[EXERCISE DIRECTIONS]:
Using the review of Clap When You Land, answer the following:
(a) What rating does the book receive?
(b) Which body of water separates the two sisters?
(c) Where does the American Airlines flight crash?

Clap When You Land Book Review: Poetry in Motion
Clap When You Land Book Review: Elizabeth Acevedo is adept with words in verse building up a beautiful story of love, loss and betrayal.
“Celebrating Life”
Clap When You Land Book Review: Elizabeth Acevedo is adept with words in verse building up a beautiful story of love, loss and betrayal.
By Medha Setia | Opening Doorz Editorial | July 11, 2021
Book Review: Clap When You Land
Author: Elizabeth Acevedo
Rating: 5/5
The Essence: This is a powerful, heartbreaking, and compelling novel. The verses written are deft at sifting through the complex emotions that arise in the wake of great loss and love born amid grief. This book is poignant and impossible to put down as it breathes life into the fictional characters that develop and mature as the story unfolds. It is an outstanding read and I recommend everyone to read it at least once.
Clap When You Land written by Elizabeth Acevedo is yet another novel in verse that explores the intricacies of bittersweet bonds and the devastation of loss. It is a narrative that burrows deep into the reader’s mind nudging them to see the plot through the character’s perspective, exploring the depths of grief. It also delves into family relationships.
To get out the essence of a long plot in verse takes some doing and that is the beauty of Clap When You Land—it is poetry in motion!
It is a tale of two sisters, Yahaira and Camino, who are oblivious to the existence of the other. Separated by the Atlantic Ocean the only string that connects them is their father. This story conveys that a parental figure despite being deeply flawed remains an integral part of their children’s life. Their father ensures that the two families never cross paths. However, when an American Airlines flight bound for the Dominican Republic crashes in Queens, New York his efforts go down in vain. The father dies in the crash and that is when Camino understands the existence of Yahaira.

[INFORMATION SHOWN]:
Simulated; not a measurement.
{"formula": "Sr4BiNTe", "space_group": "I4mm", "property": "relaxed structure and formation energy", "method": {"name": "r²SCAN+rVV10", "program": "our DFT code", "known_error": "On compounds with a large volume per atom in our tests, it missed measured formation enthalpies by 0.06 eV per atom and volumes by 1.7% on average. Its competing phases and elements may have used any of our builds. Put on one zero, their energies agreed within 0.13 meV per atom in nine of ten, but about one magnetic run in fifty ended in another state."}, "notes": ["A learned potential took the relaxation's first steps, and DFT finished it. No distortion of lower symmetry was looked for, except any that an order of spins or orbitals brings, so the crystal may be unstable against one.", "The values with spin–orbit coupling rest on a further run, with no atom moved. All the others leave it out. In our tests on six compounds, our DFT code and VASP differed by 0.01 eV per atom on average in the coupling's effect on the formation energy.", "The hull is built from a list of measured and predicted phases of these elements, in the same method. Most of those were relaxed by a learned potential and then loosely by DFT, which in a few left the potential's cell as it was.", "Without spin–orbit coupling, which lowers free atoms of Tl, Pb, Bi and Po, the cohesive energy is too high.", "A label such as Sr1 counts that element's sites, in the structure's order.", "Our list of phases has no other structure of this formula, so none was compared.", "Without spin–orbit coupling, the gap in r²SCAN+rVV10 of a compound of Pb, Bi or Po can be far wider than the real one, as it is in PbTe and Bi₂Te₃.", "With spin–orbit coupling a gap in r²SCAN+rVV10 is usually too narrow, so it needn't be nearer the real one than the gap without."], "structure": {"cell": {"a": 5.073, "c": 17.073}, "sites": [["Sr", "2a", 0, 0, 0], ["Sr", "2a", 0, 0, 0.3198], ["Sr", "4b", 0, 0.5, 0.1603], ["Bi", "2a", 0, 0, 0.8003], ["N", "2a", 0, 0, 0.1457], ["Te", "2a", 0, 0, 0.5173]], "relaxed_in": "r²SCAN+rVV10", "before_relaxation": {"source": "a calculated one, made by putting other elements into a structure from the Materials Project or the Crystallography Open Database and relaxing it with the learned potential PET-OMat", "space_group": "I4mm", "cell": {"a": 5.127, "c": 17.309}, "sites": [["Sr", "2a", 0, 0, 0], ["Sr", "2a", 0, 0, 0.3206], ["Sr", "4b", 0, 0.5, 0.1588], ["Bi", "2a", 0, 0, 0.7992], ["N", "2a", 0, 0, 0.1431], ["Te", "2a", 0, 0, 0.5161]]}}, "values": {"formation_energy_eV_per_atom": -1.345, "energy_above_hull_meV_per_atom": 31, "cohesive_energy_eV_per_atom": 3.86, "band_gap_eV": 0.91, "gap_is_direct": false, "least_direct_gap_eV": 1.04, "density_g_per_cm3": 5.3, "volume_Å3_per_atom": 31.38, "magnetic_order": "none", "formation_energy_with_spin_orbit_eV_per_atom": -1.333, "band_gap_with_spin_orbit_eV": 0.68, "least_direct_gap_with_spin_orbit_eV": 0.92, "dimensions_of_bonding": 3, "is_polar": true, "nearest_neighbours_Å": {"Sr–N": 2.49, "Sr–Te": 3.37, "Sr–Bi": 3.41}, "shortest_distances_of_other_pairs_Å": {"Sr–Sr": 3.59}, "lowest_mixture_of_other_formulas": [{"formula": "Sr3BiN", "space_group": "Pm-3m", "share_of_atoms": 0.714, "formation_energy_eV_per_atom": -1.11, "structure_is_from": "the Materials Project"}, {"formula": "SrTe", "space_group": "Fm-3m", "share_of_atoms": 0.286, "formation_energy_eV_per_atom": -2.04, "structure_is_from": "the Materials Project"}], "energy_above_that_mixture_meV_per_atom": 31}, "notes_on_the_results": {"notes": ["Through its 1 N and 4 Te, Sr1 shares faces with 4 Sr, edges with 4 Sr, and corners with 17 Sr (Sr–Te/N–Sr 85 to 180°). Through its 1 N and 1 Te, Sr2 shares corners with 13 Sr (Sr–N/Te–Sr 84 to 180°). Through its 2 N and 2 Te, Sr3 shares faces with 2 Sr, edges with 4 Sr, and corners with 12 Sr (Sr–N/Te–Sr 84 to 169°). That count leaves out Bi.", "The formation energy is relative to fcc Sr (ferromagnetic in r²SCAN+rVV10, unlike the real metal; the moments lower that metal by about 8 meV per Sr atom), rhombohedral Bi, N₂ molecules and trigonal Te.", "No moments survive from a start with parallel spins.", "The band gap is indirect, from Γ to the zone-boundary point k = (0, 0, 1). The least direct gap lies at the zone-boundary point k = (0, 0, 1). Here k is in the reciprocal axes of the conventional cell.", "Spin–orbit coupling changes the gap by at most a third, and on average narrows the direct gaps by under a third of the least one, so the bands are taken not to be inverted by it."]}, "run_times": {"relaxation_and_ground_state": ["Our DFT code, r²SCAN+rVV10 single point, 3 runs (7 atoms): from 8 s (75 k-points) to 19 s (243 k-points) on 4 vCPUs (AMD EPYC), summing to 44 s.", "Our DFT code, r²SCAN+rVV10 relaxation, 2 runs (7 atoms): 15 s (100 k-points, 3 steps) and 20 s (75 k-points, 5 steps) on 4 vCPUs (AMD EPYC).", "Our DFT code, r²SCAN+rVV10 single point with band energies, 2 runs (7 atoms, 100 k-points): 12 s (bands at 6 k-points) and 23 s (bands at 61 k-points) on 4 vCPUs (AMD EPYC).", "Our DFT code, r²SCAN+rVV10+SOC single point with band energies, 2 runs (7 atoms, 75 k-points): 10 s (bands at 9 k-points) and 13 s (with a search for the band edges over many further k-points) on 16 vCPUs (AMD EPYC).", "Together these used 14 vCPU-minutes."]}}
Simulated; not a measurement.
{"formula": "C10H18O4", "space_group": "P-1", "property": "electric field gradients and quadrupole couplings", "method": {"name": "r²SCAN+rVV10", "program": "dft", "known_error": "In our tests on 74 crystals, 83 quadrupole couplings of various elements lay typically 10% from the measured ones, and within 25% four times in five, though small ones can be far off."}, "notes": ["The gradients are for atoms at rest. Vzz is the tensor's principal value of largest size. A coupling is the size of eQVzz/h, for the isotope's tabulated quadrupole moment Q (Stone, IAEA, INDC(NDS)-0833, 2021). A site's number counts its element's sites in the structure's order.", "Our tests had no ²H. Where water or a CH₃, NH₃ or NH₄ group turns, a measured coupling is an average, and can be far smaller.", "The remaining notes are on the crystal's structure and ground state.", "In a crystal of molecules, the gap in r²SCAN+rVV10 was typically 35 to 45% narrower than by G₀W₀ in our tests."], "caution": "Some of these results are doubtful; see the notes after them.", "structure": {"cell": {"a": 4.222, "b": 7.731, "c": 8.593, "alpha": 113.41, "beta": 89.92, "gamma": 98.31}, "sites": [["C", "2i", 0.0313, 0.4939, 0.0842], ["C", "2i", 0.1892, 0.3251, 0.0644], ["C", "2i", 0.2366, 0.0974, 0.359], ["C", "2i", 0.323, 0.1311, 0.2019], ["C", "2i", 0.3614, 0.2669, 0.5232], ["H", "2i", -0.024, 0.0595, 0.3559], ["H", "2i", 0.1883, 0.5121, 0.8502], ["H", "2i", 0.1914, 0.6215, 0.1691], ["H", "2i", 0.2561, 0.3925, 0.5357], ["H", "2i", 0.241, 0.0064, 0.0858], ["H", "2i", 0.3048, 0.2352, 0.6339], ["H", "2i", 0.3376, 0.9712, 0.35], ["H", "2i", 0.378, 0.6948, 0.474], ["H", "2i", 0.4184, 0.8293, 0.8003], ["O", "2i", 0.1689, 0.2885, 0.2041], ["O", "2i", 0.3236, 0.2337, 0.9402]], "relaxed_in": "r²SCAN+rVV10", "starting_structure": "a measured one from the Crystallography Open Database"}, "values": {"sites": {"C1": {"Vzz_1e21_V_per_m2": 0.9, "asymmetry": 0.7}, "C2": {"Vzz_1e21_V_per_m2": -3.66, "asymmetry": 0.98}, "C3": {"Vzz_1e21_V_per_m2": 0.55, "asymmetry": 0.92}, "C4": {"Vzz_1e21_V_per_m2": 5.03, "asymmetry": 0.06}, "C5": {"Vzz_1e21_V_per_m2": 0.59, "asymmetry": 0.41}, "H1": {"Vzz_1e21_V_per_m2": 2.74, "asymmetry": 0.02, "isotope": "2H", "quadrupole_coupling_size_MHz": 0.189, "highest_NQR_line_MHz": 0.143}, "H2": {"Vzz_1e21_V_per_m2": 2.81, "asymmetry": 0.04, "isotope": "2H", "quadrupole_coupling_size_MHz": 0.194, "highest_NQR_line_MHz": 0.148}, "H3": {"Vzz_1e21_V_per_m2": 2.7, "asymmetry": 0.04, "isotope": "2H", "quadrupole_coupling_size_MHz": 0.187, "highest_NQR_line_MHz": 0.142}, "H4": {"Vzz_1e21_V_per_m2": 2.8, "asymmetry": 0.02, "isotope": "2H", "quadrupole_coupling_size_MHz": 0.193, "highest_NQR_line_MHz": 0.146}, "H5": {"Vzz_1e21_V_per_m2": 2.77, "asymmetry": 0.08, "isotope": "2H", "quadrupole_coupling_size_MHz": 0.191, "highest_NQR_line_MHz": 0.147}, "H6": {"Vzz_1e21_V_per_m2": 2.75, "asymmetry": 0.02, "isotope": "2H", "quadrupole_coupling_size_MHz": 0.19, "highest_NQR_line_MHz": 0.143}, "H7": {"Vzz_1e21_V_per_m2": 2.74, "asymmetry": 0.02, "isotope": "2H", "quadrupole_coupling_size_MHz": 0.19, "highest_NQR_line_MHz": 0.143}, "H8": {"Vzz_1e21_V_per_m2": 2.78, "asymmetry": 0.03, "isotope": "2H", "quadrupole_coupling_size_MHz": 0.192, "highest_NQR_line_MHz": 0.145}, "H9": {"Vzz_1e21_V_per_m2": 2.65, "asymmetry": 0.07, "isotope": "2H", "quadrupole_coupling_size_MHz": 0.183, "highest_NQR_line_MHz": 0.141}, "O1": {"Vzz_1e21_V_per_m2": 14.9, "asymmetry": 0.35, "Vzz_axis": "at 33° to its shortest bond (to C)", "isotope": "17O", "quadrupole_coupling_size_MHz": 9.21, "highest_NQR_line_MHz": 2.7}, "O2": {"Vzz_1e21_V_per_m2": -15.1, "asymmetry": 0.02, "Vzz_axis": "at 89° to its shortest bond (to C)", "isotope": "17O", "quadrupole_coupling_size_MHz": 9.36, "highest_NQR_line_MHz": 2.81}}}, "ground_state": {"method": "r²SCAN+rVV10", "program": "dft", "energy_above_hull_meV_per_atom": 116, "magnetic_order": "none"}, "notes_on_the_results": {"notes": ["By Löwdin's projections, O1's p orbital along the axis of Vzz holds 1.28 electrons, and the two across it 1.71 each on average; O2's p orbital along the axis of Vzz holds 1.82 electrons, and the two across it 1.48 each on average. These counts move charge from anions to cations, so they compare only between sites with like neighbours, and to about 0.03 electron. In our tests such counts followed large changes of a gradient, but not always those of about 10%.", "Where the asymmetry is near 1, Vzz's sign and axis say little.", "The remaining notes are on the crystal's structure and ground state.", "Its volume ends 7% smaller than in the measured structure from which it began. The calculation leaves out thermal and zero-point expansion."]}, "run_times": {"this_property": ["r²SCAN+rVV10 single point with electric field gradients (32 atoms, 180 k-points): 8 s on 16 vCPUs (AMD EPYC).", "r²SCAN+rVV10 single point (32 atoms, 180 k-points): 15 s on 16 vCPUs (AMD EPYC).", "Together these used 6.1 vCPU-minutes."]}}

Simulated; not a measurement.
{"formula": "GdCoC2", "space_group": "Amm2", "property": "relaxed structure and formation energy", "method": {"name": "r²SCAN", "program": "dft", "known_error": "On alloys and other crystals with few anions or none in our tests, it missed measured formation enthalpies by 0.05 eV per atom and volumes by 1.5% on average. Its competing phases and elements may have used one too. Put on one zero, their energies agreed within 0.13 meV per atom in nine of ten, but about one magnetic run in fifty ended in another state."}, "notes": ["A learned potential took the relaxation's first steps, and DFT finished it. No distortion of lower symmetry was looked for, except any that an order of spins or orbitals brings, so the crystal may be unstable against one.", "The hull is built from a list of measured and predicted phases of these elements, in the same method. Most of those were relaxed by a learned potential and then loosely by DFT, which in a few left the potential's cell as it was.", "In our tests the cohesive energies of 22 transition metals missed by 0.4 eV per atom on average, and a compound carries its elements' errors in proportion.", "The states at the Fermi level are averaged over about 0.1 eV.", "A real form can lie above another if it is made at high pressure or temperature. DFT can also misrank two forms, as r²SCAN puts rutile above anatase, and hcp Co above bcc.", "r²SCAN puts the magnetic metals Cr, Fe and Co too low in energy beside many of their compounds, so one that has been made can seem unstable, most of all where that element is among its competing phases. In our tests, the formation energies of CoSb, Co₂P, Zr₂Co, HfCo₂, FeGe, FeSi and Cr₃Si lay about 0.1 to 0.2 eV per atom above measured ones, but those of Pt's alloys with Cr or Fe (CrPt₃, FePt, FePt₃ and Fe₃Pt) lay about as far below.", "r²SCAN can choose the wrong magnetic order in a metal."], "caution": "Some of these results are doubtful; see the notes after them.", "values": {"formation_energy_eV_per_atom": -0.332, "energy_above_hull_meV_per_atom": 14, "cohesive_energy_eV_per_atom": 6.33, "band_gap_eV": 0.0, "states_at_fermi_level_per_eV_per_atom": 0.32, "unenhanced_sommerfeld_coefficient_mJ_per_K2_per_mol_of_atoms": 0.75, "density_g_per_cm3": 8.15, "volume_Å3_per_atom": 12.24, "magnetic_order": "ferromagnetic", "kind_of_order_is_decided_in_this_method": false, "net_moment_μB_per_formula_unit": 6.98, "dimensions_of_bonding": 3, "is_polar": true, "nearest_neighbours_Å": {"C–C": 1.37, "Co–C": 1.94, "Gd–C": 2.66}, "neighbours": {"Gd": "8 C (4 at 2.66 and 4 at 2.68 Å) and 6 Co (2 at 2.94 and 4 at 2.97 Å)", "Co": "4 C (2 at 1.94 and 2 at 1.97 Å) and 6 Gd (2 at 2.94 and 4 at 2.97 Å)", "C": "1 C at 1.37 Å, 2 Co at 1.94 and 1.97 Å and 4 Gd (2 at 2.66 and 2 at 2.68 Å)"}, "shortest_distances_of_other_pairs_Å": {"Gd–Gd": 3.65, "Co–Co": 3.65}, "lowest_mixture_of_other_formulas": [{"formula": "GdC2", "space_group": "Immm", "share_of_atoms": 0.75, "formation_energy_eV_per_atom": -0.339, "structure_is_from": "our own calculations"}, {"formula": "Co", "share_of_atoms": 0.25}], "energy_above_that_mixture_meV_per_atom": -78}, "structure": {"cell": {"a": 3.645, "b": 4.481, "c": 5.994}, "sites": [["Gd", "2a", 0, 0, 0], ["Co", "2b", 0.5, 0, 0.3851], ["C", "4e", 0.5, 0.1534, 0.6924]], "relaxed_in": "r²SCAN", "before_relaxation": {"source": "a calculated one from the Materials Project", "space_group": "Amm2", "cell": {"a": 3.643, "b": 4.484, "c": 6.004}, "sites": [["Gd", "2a", 0, 0, 0], ["Co", "2b", 0.5, 0, 0.3844], ["C", "4e", 0.5, 0.1533, 0.6925]]}}, "measured": ["The measured effective moment of the f ion is 8 μB, at high temperatures, from a Curie–Weiss fit, on a polycrystal (Meng et al., RSC Advances, 2016)."], "notes_on_the_results": {"notes": ["Through its 8 C, Gd shares faces with 2 Gd, edges with 4 Gd and 8 Co, and corners with 8 Gd. Through its 4 C, Co shares edges with 8 Gd, and corners with 4 Co (Co–C–Co 147°).", "The formation energy is relative to ferromagnetic hcp Gd, ferromagnetic fcc Co (lower in r²SCAN than its usual form) and graphite.", "The crystal lies 14 meV per atom above another structure of this formula, one built by analogy with a form of SmCoC₂, in space group Cc. That structure has a formation energy of −0.346 eV per atom and 12.2 Å³ per atom, and is listed with 8 atoms in its primitive cell. On its own mesh of k-points, that structure's gap is zero in r²SCAN.", "The relaxed crystal is itself among the listed phases, one from the Materials Project, and the Materials Project or the COD lists a sample in its space group.", "The magnetic order is undecided, since the lowest states are too close to rank with confidence."]}, "run_times": {"relaxation_and_ground_state": ["r²SCAN single point, 6 runs (spin-polarised): from 9 s (4 atoms, 180 k-points) to 26 s (8 atoms, 486 k-points, light settings) on 4 vCPUs (AMD EPYC), summing to 1.9 min.", "r²SCAN single point, 7 runs (spin-polarised): from 12 s (8 atoms, 576 k-points, light settings) to 52 s (16 atoms, 1,080 k-points) on 16 vCPUs (AMD EPYC), summing to 2.6 min.", "r²SCAN relaxation, 4 runs (spin-polarised): from 13 s (4 atoms, 800 k-points, 6 steps) to 92 s (16 atoms, 1,080 k-points, 4 steps) on 16 vCPUs (AMD EPYC), summing to 3.0 min.", "r²SCAN single point with band energies (4 atoms, 4,320 k-points, bands at 662 k-points, spin-polarised): 29 s on 16 vCPUs (AMD EPYC).", "Together these used 1.8 vCPU-hours."]}}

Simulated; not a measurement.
{"formula": "ScInSe2", "space_group": "R3m", "property": "surface energy and work function", "of": {"face": "(0 1 -1 2)", "terminations": ["half a plane of In, with Se at 1.49 Å beneath it as cut", "half a plane of In, with Se at 0.43 Å beneath it as cut"]}, "method": {"name": "r²SCAN+rVV10 on a slab", "program": "dft", "known_error": "In our r²SCAN tests, work functions were 0.2 eV too low on average and up to 0.7 (37 faces of 16 crystals), and five elements' mean surface energies within 21% of measurement; compounds' are untested."}, "notes": ["The surface stress is rough: in our test on one face of a metal, it went from 0.8 to 1.9 N/m with the mesh and the thickness.", "The cut leaves half of one plane on each side, and a face that ends in a whole plane can have very different values.", "The cut breaks 9.6 In–Se (3.21 to 3.24 Å) and 6.4 Sc–Se (2.71 to 2.72 Å) bonds per nm², for the two new faces together.", "The slab's two sides differ, so its energy and stress are their means, and any pair of numbers is in the order of the terminations.", "The slab is bare and stoichiometric. A learned potential (PET-OMat) chose its cut and starting positions, from which r²SCAN+rVV10 relaxed it, with its middle held. A reconstruction may have been missed, and no other thickness was tried."], "caution": "Some of these results are doubtful; see the notes after them.", "values": {"mean_surface_energy_J_per_m2": 0.55, "work_function_eV": null, "mean_tensile_surface_stress_averaged_over_directions_N_per_m": 0.4, "outer_atoms_move_out_from_slab_middle_A": [{"In": -0.32}, {"In": 0.51}]}, "structure": {"cell": {"a": 3.869, "c": 23.192}, "sites": [["Sc", "3a", 0, 0, 0], ["In", "3a", 0, 0, 0.168], ["Se", "3a", 0, 0, 0.3999], ["Se", "3a", 0, 0, 0.6007]], "relaxed_in": "r²SCAN+rVV10", "starting_structure": "a calculated one from the Alexandria database", "slab": {"atoms": 40, "thickness_A": 16.1, "surface_cell": {"a": 7.74, "b": 8.05, "gamma": 90.0}}}, "ground_state": {"method": "r²SCAN+rVV10", "program": "dft", "energy_above_hull_meV_per_atom": 46, "magnetic_order": "none"}, "notes_on_the_results": {"notes": ["The crystal has next to no gap, but the slab has one of 0.36 eV, and its Fermi level is taken at the middle of that. So its levels are unreliable, and aren't given as values.", "Relaxing forms new In–Se bonds of 2.85 Å in place of severed ones.", "It moves In atoms by up to 2.3 Å, so the values are of a face that has rearranged, and may no longer end as it was cut.", "Another cut of this face gives 0.59 J/m², as the mean of its two sides.", "The remaining notes are on the crystal's structure and ground state.", "Another structure of this formula, one built by analogy with a form of TlScSe₂, in space group R-3m, lies 10 meV per atom below the crystal.", "In r²SCAN+rVV10, a gap as narrow as this crystal's is often half the real one, or less."]}, "run_times": {"this_property": ["The learned potential PET-OMat, first guess at the structure, which DFT may not use (4 atoms): 10 s on 4 vCPUs (AMD EPYC).", "The learned potential PET-OMat, screening and relaxations of candidate slabs, 3 runs (at most 128 atoms): from 54 s (1 face) to 2.0 min (12 faces) on 16 vCPUs (AMD EPYC), summing to 4.0 min.", "r²SCAN+rVV10 relaxation in a fixed cell, 4 runs (cell with vacuum): from 46 s (16 atoms, 60 k-points, 5 steps) to 3.4 min (40 atoms, 25 k-points, 8 steps) on 16 vCPUs (AMD EPYC), summing to 6.9 min.", "r²SCAN+rVV10 single point, 6 runs: from 37 s (8 atoms, 1,029 k-points) to 2.2 min (40 atoms, 49 k-points, cell with vacuum) on 16 vCPUs (AMD EPYC), summing to 6.2 min.", "r²SCAN+rVV10 single point, 2 runs (4 atoms): 78 s (1,960 k-points) and 84 s (2,058 k-points) on 4 vCPUs (AMD EPYC).", "r²SCAN+rVV10 single point with band energies, 3 runs (cell with vacuum): from 59 s (16 atoms, 126 k-points, bands at 26 k-points) to 3.8 min (40 atoms, 49 k-points, bands at 20 k-points) on 16 vCPUs (AMD EPYC), summing to 6.2 min.", "Together these used 6.4 vCPU-hours.", "These runs were for 4 cuts of its faces together."]}}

[EXERCISE RESULT]:
(a) 5/5
(b) The Atlantic Ocean
(c) In Queens, New York